Saturday, April 25, 2009

A Sacrament of Love

One aspect of the Lord's Supper that I sometimes fail to emphasize in my preaching and teaching is that even as our sins are taken away by the body and blood of the Lamb of God, we are also taking up and bearing the burdens and the needs of those flesh and blood people with whom we share the Supper. Luther refers to this in the catechism and in his hymnody, but he does so very explicitly in his treatise entitled, "The Blessed Sacrament of the Holy and True Body of Christ, and the Brotherhoods" (1519). Here are a couple of snippets to whet your appetite to read the whole thing, which appears in Luther's Works, Vol. 35, pp. 49-68. A majority of this will be reprinted in the upcoming issue of Gottesdienst. If you are not yet a subscriber, you can take care of that here.
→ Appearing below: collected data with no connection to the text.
AuO (space group P4$_{2}$/mmc) | BLYP | cell volume per atom: 16.4 Å^3/atom
CuAuSc (space group Cmcm) | r2SCAN | average DOS within approximately ±0.2 eV of the Fermi level: 0.487 states/eV per atom | direction-averaged Drude plasma frequency: 4.550 eV | product of resistivity and electron mean free path, averaged over directions: 14.62 10⁻¹⁶ Ω m²
AlCuTe$_{2}$ (space group Pm), at 1 gigapascals | r2SCAN+D3(BJ) | cell volume per atom: 25.2 Å^3/atom
InAg$_{2}$Zr (space group P4mm) | r2SCAN | resistivity–mean free path product in the basal plane: 12.67 10⁻¹⁶ Ω m² | bulk resistivity × MFP, c direction: 12.20 10⁻¹⁶ Ω m²
antiperovskite Mg$_{3}$NBi | PBEsol | C44: 68.17 GPa | VRH Poisson's ratio: 0.201 | polycrystalline longitudinal elastic wave velocity v$_{l}$: 5.162 km/s | shear sound speed (polycrystalline): 3.158 km/s | Debye temperature Θ$_{D}$ from the average sound velocity: 403.9 K
PdBaSb (space group P$\bar{6}$m2) | PET-OMat-S (machine-learned potential) | cell volume per atom: 30.6 Å^3/atom
FeVF$_{6}$ (space group R$\bar{3}$) | PBEsol | E$_{f}$: -2.55 eV atom⁻¹
Ni$_{3}$Zn$_{2}$As (space group R$\bar{3}$m) | MACE-MPA-0 (machine-learned potential) (remark: without LO-TO splitting) | top zone-centre optical mode: 366 cm⁻¹
AlFeMnW (space group F$\bar{4}$3m) | optB88-vdW | cell volume per atom: 12.5 Å^3/atom
Mg$_{2}$SeTe (space group P4/mmm) | MGGAC | effective mass of electrons: 0.27 m₀
FeB-type HfSi, at 2.5 gigapascals | PBEsol | wavenumber of the lowest-lying optical phonon at the Brillouin zone centre (negative if imaginary): 114.9 cm⁻¹
Cu2ZnI4 (space group P-42m) | PBEsol | Debye temperature Θ$_{D}$ from the average sound velocity: 168.0 K
MgYAu2Cd2 (space group P-3m1), +1% biaxial strain in the (0001) plane | PET-MAD-S 1.6 (machine-learned potential) | cell volume per atom: 21.3 Å^3/atom
Au$_{9}$Pd$_{2}$Li (space group P$\bar{3}$m1) | TM | average DOS within approximately ±0.4 eV of the Fermi level: 0.327 states/eV per atom
SnZn$_{2}$Se$_{4}$ (space group I$\bar{4}$), at 6 gigapascals | HSE06 | calculated energy gap: 1.87 eV
Sc$_{2}$Cu$_{2}$S$_{3}$Te (space group C2) | HSE06 (remark: doubtful: it includes the strain energy of another functional's geometry) | E$_{f}$: -1.27 eV atom⁻¹
TiBaS$_{3}$ (space group C2/m), at the lattice parameters of BaHfS$_{3}$ | HSE06 | calculated lowest direct bandgap: 0.922 eV; vs lab value: unstrained TiBaS3 (hexagonal, P63cm): band gap = 0.3 eV (approximate value)
NiCu$_{2}$W (space group I4/mmm) | PBEsol | E$_{f}$: 0.31 eV atom⁻¹
AuInTe2 (space group R3m) | MACE-MPA-0 (machine-learned potential) | wavenumber of the lowest-lying optical phonon at the Brillouin zone centre (negative if imaginary): 22.23 cm⁻¹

14. To signify this fellowship, God has appointed such signs of this sacrament as in every way serve this purpose and by their very form stimulate and motivate us to this fellowship. For just as the bread is made out of many grains ground and mixed together, and out of the bodies of many grains there comes the body of one bread, in which each grain loses its form and body and takes upon itself the common body of the bread; and just as the drops of wine, in losing their own form, become the body of one common wine and drink—so it is and should be with us, if we use this sacrament properly. Christ with all saints, by his love, takes upon himself our form [Phil. 2:7], fights with us against sin, death, and all evil. This enkindles in us such love that we take on his form, rely upon his righteousness, life, and blessedness. And through the interchange of his blessings and our misfortunes, we become one loaf, one bread, one body, one drink, and have all things in common. O this is a great sacrament, says St. Paul, that Christ and the church are one flesh and bone. Again through this same love, we are to be changed and to make the infirmities of all other Christians our own; we are to take upon ourselves their form and their necessity, and all the good that is within our power we are to make theirs, that they may profit from it. That is real fellowship, and that is the true significance of this sacrament. In this way we are changed into one another and are made into a community by love. Without love there can be no such change.
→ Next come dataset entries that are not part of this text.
First-principles data

FrRbK2Br3Cl (Pm) | HSE06 | calculated VBM–CBM gap 5.34 eV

compound & symmetry & theory & theoretical energy gap [eV] \\
\hline
intermetallic Zr$_{3}$MoPt$_{2}$ & P4/mmm & PBEsol+DMFT & 0.0 \\
SnCd3SeTe3 & R3m & r2SCAN+SOC & 0.0 \\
Q: What does DFT (PBEsol) give for rhombohedral Y<sub>2</sub>PoS (R-3m)?
A: The net magnetization is 0.0 μ_B/atom.

Q: What does r2SCAN meta-GGA give for tetragonal ordered PbHf<sub>0.5</sub>Ti<sub>0.5</sub>O<sub>3</sub> (P4mm)?
A: The net magnetization is 0.0 μ_B/atom.

Q: What does r2SCAN meta-GGA give for rhombohedral V<sub>2</sub>ZrO<sub>7</sub> (R-3m)?
A: The net magnetization is 0.0 μ_B/atom.

Q: What does r2SCAN+rVV10 give for monoclinic HfThTe<sub>4</sub>I<sub>4</sub> (C2)?
A: The net magnetization is 0.0 μ_B/atom.

Task: estimate the r2SCAN+rVV10 result for monoclinic Ta<sub>3</sub>Li<sub>11</sub>O<sub>9</sub>F<sub>4</sub> (Cm).
Answer: net magnetization 0.0 μ_B/atom

Task: estimate the r2SCAN meta-GGA result for Li2Sn5 (P4/mbm).
Answer: net magnetization 0.0 μ_B/atom

Task: estimate the DFT (PBE) result for rhombohedral NbSbHTe (R3m).
Answer: net magnetization 0.0 μ_B/atom

Task: estimate the r2SCAN meta-GGA result for Au3TlPbSb2 (R-3m).
Answer: net magnetization 0.0 μ_B/atom

Q: What does r2SCAN+rVV10 give for orthorhombic SnPb<sub>2</sub>F<sub>6</sub> (Pmc2<sub>1</sub>)?
A: The net magnetization is 0.0 μ_B/atom.

Q: What does r2SCAN meta-GGA give for rhombohedral Ti<sub>3</sub>B<sub>2</sub>N<sub>2</sub> (R-3m)?
A: The net magnetization is 0.0 μ_B/atom.

Q: What does r2SCAN+rVV10 give for VO(OH)2 (Pmc21)?
A: The net magnetization is 0.0 μ_B/atom.

Task: estimate the r2SCAN+rVV10 result for trigonal Th<sub>3</sub>Li<sub>2</sub>K<sub>3</sub>P<sub>4</sub> (P-3m1).
Answer: net magnetization 0.0 μ_B/atom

15. Christ appointed these two forms of bread and wine, rather than any other, as a further indication of the very union and fellowship which is in this sacrament. For there is no more intimate, deep, and indivisible union than the union of the food with him who is fed. For the food enters into and is assimilated by his very nature, and becomes one substance with the person who is fed. Other unions, achieved by such things as nails, glue, cords, and the like, do not make one indivisible substance of the objects joined together. Thus in the sacrament we too become united with Christ, and are made one body with all the saints, so that Christ cares for us and acts in our behalf. As if he were what we are, he makes whatever concerns us to concern him as well, and even more than it does us. In turn we so care for Christ, as if we were what he is, which indeed we shall finally be—we shall be conformed to his likeness. As St. John says, “We know that when he shall be revealed we shall be like him” [I John 3:2]. So deep and complete is the fellowship of Christ and all the saints with us. Thus our sins assail him, while his righteousness protects us. For the union makes all things common, until at last Christ completely destroys sin in us and makes us like himself, at the Last Day. Likewise by the same love we are to be united with our neighbors, we in them and they in us.
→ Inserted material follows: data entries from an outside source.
Calculated properties

Q: What does PBE give for a (010)-oriented surface of TaNb2CN2 [Immm, #71] (thickness t = 8.8 Å)?
A: The near-Fermi-level density of states (DOS, window half-width ≈ 0.2 eV) is 0.466 states/eV per atom.

Q: What does MACE-MPA-0 (machine-learned potential) give for AuCu2Al [Pmmm, #47]?
A: The lowest zone-centre optic mode frequency (negative when imaginary) is 103.3 cm-1.

Task: estimate the PBEsol result for an Al_In[0] center in InGaAl2O6 [R3, #146] (40-atom cell, μ_i = μ_i(pure element)).
Answer: ΔE_f -3.47 eV

Q: What does MS2 give for KLiZnS2 [I-4m2, #119] (remark: doubtful: it includes the strain energy of another functional's geometry)?
A: The formation energy is -1.19 eV per atom.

(and this preceding paragraph)

13. There are those, indeed, who would gladly share in the profits but not in the costs. That is, they like to hear that in this sacrament the help, fellowship, and support of all the saints are promised and given to them. But they are unwilling in their turn to belong also to this fellowship. They will not help the poor, put up with sinners, care for the sorrowing, suffer with the suffering, intercede for others, defend the truth, and at the risk of [their own] life, property, and honor seek the betterment of the church and of all Christians. They are unwilling because they fear the world. They do not want to have to suffer disfavor, harm, shame, or death, although it is God’s will that they be thus driven—for the sake of the truth and of their neighbors—to desire the great grace and strength of this sacrament. They are self-seeking persons, whom this sacrament does not benefit. Just as we could not put up with a citizen who wanted to be helped, protected, and made free by the community, and yet in his turn would do nothing for it nor serve it. No, we on our part must make the evil of others our own, if we desire Christ and his saints to make our evil their own. Then will the fellowship be complete, and justice be done to the sacrament. For the sacrament has no blessing and significance unless love grows daily and so changes a person that he is made one with all others.

Luther, M. (1999, c1960). Vol. 35: Luther's works, vol. 35 : Word and Sacrament I (J. J. Pelikan, H. C. Oswald & H. T. Lehmann, Ed.). Luther's Works (Vol. 35, Page 49-68). Philadelphia: Fortress Press.